◆ Task to complete: Return each line of the records below that contains the word "modes".

Dataset entries:
# # # #
Calculated properties

- Sc2HfN3 (Immm): PET-OMAD-S (machine-learned potential) shear modulus (VRH average) 176.7 GPa, Young's modulus (Voigt–Reuss–Hill average) 414.4 GPa, ν<sub>H</sub> 0.173, polycrystalline longitudinal elastic wave velocity v<sub>l</sub> 7.616 km s⁻¹, polycrystalline shear wave velocity 4.790 km s⁻¹, θ<sub>D</sub> from the mean sound velocity 702.5 K
- CoPdNi<sub>2</sub> (R3m), +1.2% (0001) biaxial strain: r²SCAN ε<sub>zz</sub> (z normal to the (0001) plane) -0.895 %
- HfGeSe<sub>4</sub> (I4<sub>1</sub>/a): HISS (remark: doubtful) computed band gap 0.31 eV
- K<sub>2</sub>ZnGeCl<sub>6</sub> (R3): PET-OMAD-S (machine-learned potential) (remark: without LO-TO splitting) highest phonon wavenumber at q = 0 (without LO–TO splitting) 342 cm⁻¹
- AlBP<sub>2</sub> (R3m), external pressure of 8 GPa: HSE computed min. direct gap 2.510 eV
- Rb<sub>2</sub>SeF<sub>4</sub>Br<sub>2</sub> (I4/mmm): GGA-PBEsol shear modulus (VRH average) 4.41 GPa, Young's modulus (Voigt–Reuss–Hill average) 12.05 GPa, c<sub>11</sub> 25.81 GPa, c<sub>12</sub> 8.43 GPa, c<sub>13</sub> 11.05 GPa
- BaTi2N3 (Immm), on the lattice of CaTi2N3: GGA-PBEsol electron-phonon coupling parameter 0.270, 300 K electron mean free path 9.640 nm
- CTe2 (Pa-3), at 3 GPa: HSE06+D3(BJ) computed min. direct gap 1.063 eV
- Sc<sub>3</sub>MoRu<sub>2</sub> (P4/mmm): rMS-RPBEl enthalpy of formation -0.17 eV per atom
- A15 Cr<sub>3</sub>Pt, external pressure of 6 GPa: optB86b-vdW computed band gap 0.00 eV
- PbSe2 (I4/mcm), +1.5% biaxial strain in the (001) plane, other dimensions held: GGA-PBEsol minimum optical phonon frequency ω<sub>min</sub> at the Γ point (imaginary modes negative) -46.57 cm⁻¹
- CsLiMnTe2 (I-4m2), +0.8% biaxial strain in the (001) plane: GW (G₀W₀@r2SCAN) (remark: not the ground state) computed band gap 2.96 eV
- GaAlN<sub>2</sub> (P-4m2): mBJ computed min. direct gap 3.828 eV
- Nb<sub>6</sub>RhAu (Pm-3): rSCAN electronic DOS in a window of about ±0.2 eV centered on the Fermi energy 0.932 states/eV per atom
- Cd<sub>3</sub>HgO<sub>4</sub> (P2/m): rVV10 enthalpy of formation -0.96 eV per atom
- BiNbO<sub>4</sub> (I4<sub>1</sub>/a): r²SCAN mean atomic volume 13.4 Å^3/atom; vs expt.: BiNbO4 (P-1): volume = 13.55 Å³/atom (diffraction)
- MgLa2ZrO6 (R-3): r²SCAN mean atomic volume 13.2 Å^3/atom
- IrNiSn4 (P4/mmm): HSE computed band gap 0.00 eV
- MgTiF6 (C2/m): DFT-LDA enthalpy of formation -3.72 eV per atom
- NbRu<sub>3</sub> (P6<sub>3</sub>/mmc): SevenNet-0 (machine-learned potential) enthalpy of formation -0.15 eV per atom
- CaIn<sub>3</sub> (Pm-3m): PET-OMat-S (machine-learned potential) (remark: without LO-TO splitting) highest phonon wavenumber at q = 0 (without LO–TO splitting) 171 cm⁻¹
- TiMoRu3Co3 (P-4m2): SevenNet-0 (machine-learned potential) shear modulus (VRH average) 34.54 GPa, Young's modulus (Voigt–Reuss–Hill average) 98.54 GPa, c<sub>11</sub> 244.2 GPa, c<sub>12</sub> 214.1 GPa, c<sub>13</sub> 211.3 GPa, c<sub>33</sub> 244.1 GPa
- ZrMnCoSi (F-43m): r²SCAN mean atomic volume 13.0 Å^3/atom
- yavapaiite-type BaGeP<sub>2</sub>O<sub>8</sub>: GGA-PBEsol minimum optical phonon frequency ω<sub>min</sub> at the Γ point (imaginary modes negative) 70.66 cm⁻¹, isotropic average of the lattice thermal conductivity tensor at 300 K 2.688 W/(m·K), average lattice thermal conductivity of the isotopically pure crystal at 300 K 2.701 W/(m·K)
- SrAl<sub>2</sub>Te<sub>4</sub> (P4/nbm): AM05 enthalpy of formation -0.80 eV per atom
- trigonal BaSi2 (P-3m1), -2.4% uniaxial strain along [0001]: r²SCAN lattice constant a 4.073 Å, unit-cell edge length c 5.249 Å, mass density 4.260 g/cc, mean nearest-neighbour (NN) spacing 2.722 Å, d<sub>min</sub>(Ba–first shell) 3.297 Å, longest Ba–neighbour distance in the first coordination sphere 3.297 Å; vs expt.: BaSi2 (high-pressure form, EuGe2 type, P-3m1): density = 4.26 g/cm³; unstrained BaSi2 (P-3m1): a = 4.047, c = 5.33 Å (experimental value quoted from Evers)
- ZrPtSSe3 (P3m1): HSE06+D3(BJ) mean atomic volume 21.3 Å^3/atom
- Y<sub>2</sub>TeSeF<sub>2</sub> (C2/m), -0.5% (010) biaxial strain: DFT-LDA computed min. direct gap 0.894 eV
- LaIr<sub>2</sub>Ga<sub>2</sub> (I4/mmm): HSE mean atomic volume 18.8 Å^3/atom
- Ti<sub>2</sub>ZnGa<sub>3</sub> (R-3m): GGA-PBEsol ρ(300 K) 33.1 μΩ·cm
- In<sub>4</sub>GaPAs<sub>4</sub> (Imm2), ε_[010] = -0.8%, uniaxial: HISS computed min. direct gap 1.091 eV, strain-induced change in total energy 0.518 meV per atom, uniaxial stress (+ tensile, − compressive) -0.805 GPa
- Pb<sub>2</sub>ZnSe<sub>3</sub> (Cc): r²SCAN (remark: without LO-TO splitting) highest phonon wavenumber at q = 0 (without LO–TO splitting) 204 cm⁻¹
{"formula": "Pd₈Se", "sg": "I4/mmm, #139", "xc": "DFT-r2SCAN", "calculated bandgap [eV]": 0.00}
{"formula": "Hf2Zn3", "sg": "I4/mmm", "xc": "DFT-r2SCAN", "calculated bandgap [eV]": 0.00}
{"formula": "TaV₂W₂Si₁₀", "sg": "I4/mmm, #139", "xc": "DFT-r2SCAN", "calculated bandgap [eV]": 0.00}
{"formula": "Li₂Ni₃F₈", "sg": "P4₃32, #212", "xc": "DFT-r2SCAN", "calculated bandgap [eV]": 3.15}
{"formula": "huntite-type YAB", "xc": "r2SCAN+rVV10", "calculated bandgap [eV]": 6.08, "experimental value": "optical gap = 7.5 eV (ultraviolet transmission cutoff)"}
{"formula": "platinum(II) oxide (PtO)", "sg": "P4₂/mmc, #131", "xc": "DFT-HSE06", "calculated bandgap [eV]": 1.03, "experimental value": "PtO (phase not stated): band gap = 1.3 eV (anodic passive film on the metal)"}
{"formula": "GdAuTe₂", "sg": "P-42₁m, #113", "xc": "r2SCAN+rVV10", "calculated bandgap [eV]": 0.50}
{"formula": "BiInSe₃", "sg": "P2₁/m, #11", "xc": "DFT-HSE06", "calculated bandgap [eV]": 1.34, "experimental value": "BiInSe3 (alloy, R-3m): band gap = 0.85 eV (film, optical)"}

{"formula": "NaGaTe2", "sg": "I4/mcm", "case": "temperature: 300", "xc": "Boltzmann equation in r²SCAN+rVV10", "isotropically averaged lattice contribution to the thermal conductivity at 300 K (vdW-corrected r2SCAN) [W m-1 K-1]": 1.07, "worst-direction phonon thermal conductivity k_ph at 300 K (Boltzmann transport, r2SCAN) [W m-1 K-1]": 0.57, "κ_L anisotropy (max/min) at 300 K from the r²SCAN phonon BTE": 3.68, "average relative linewidth ⟨Γ/ω⟩ at 300 K from the r2SCAN phonon Boltzmann equation [%]": 5.56, "coherence fraction κ_C/(κ_P + κ_C) at 300 K from r2SCAN BTE calculations [%]": 10.34}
# # # #
◆ Response:
- PbSe2 (I4/mcm), +1.5% biaxial strain in the (001) plane, other dimensions held: GGA-PBEsol minimum optical phonon frequency ω<sub>min</sub> at the Γ point (imaginary modes negative) -46.57 cm⁻¹
- yavapaiite-type BaGeP<sub>2</sub>O<sub>8</sub>: GGA-PBEsol minimum optical phonon frequency ω<sub>min</sub> at the Γ point (imaginary modes negative) 70.66 cm⁻¹, isotropic average of the lattice thermal conductivity tensor at 300 K 2.688 W/(m·K), average lattice thermal conductivity of the isotopically pure crystal at 300 K 2.701 W/(m·K)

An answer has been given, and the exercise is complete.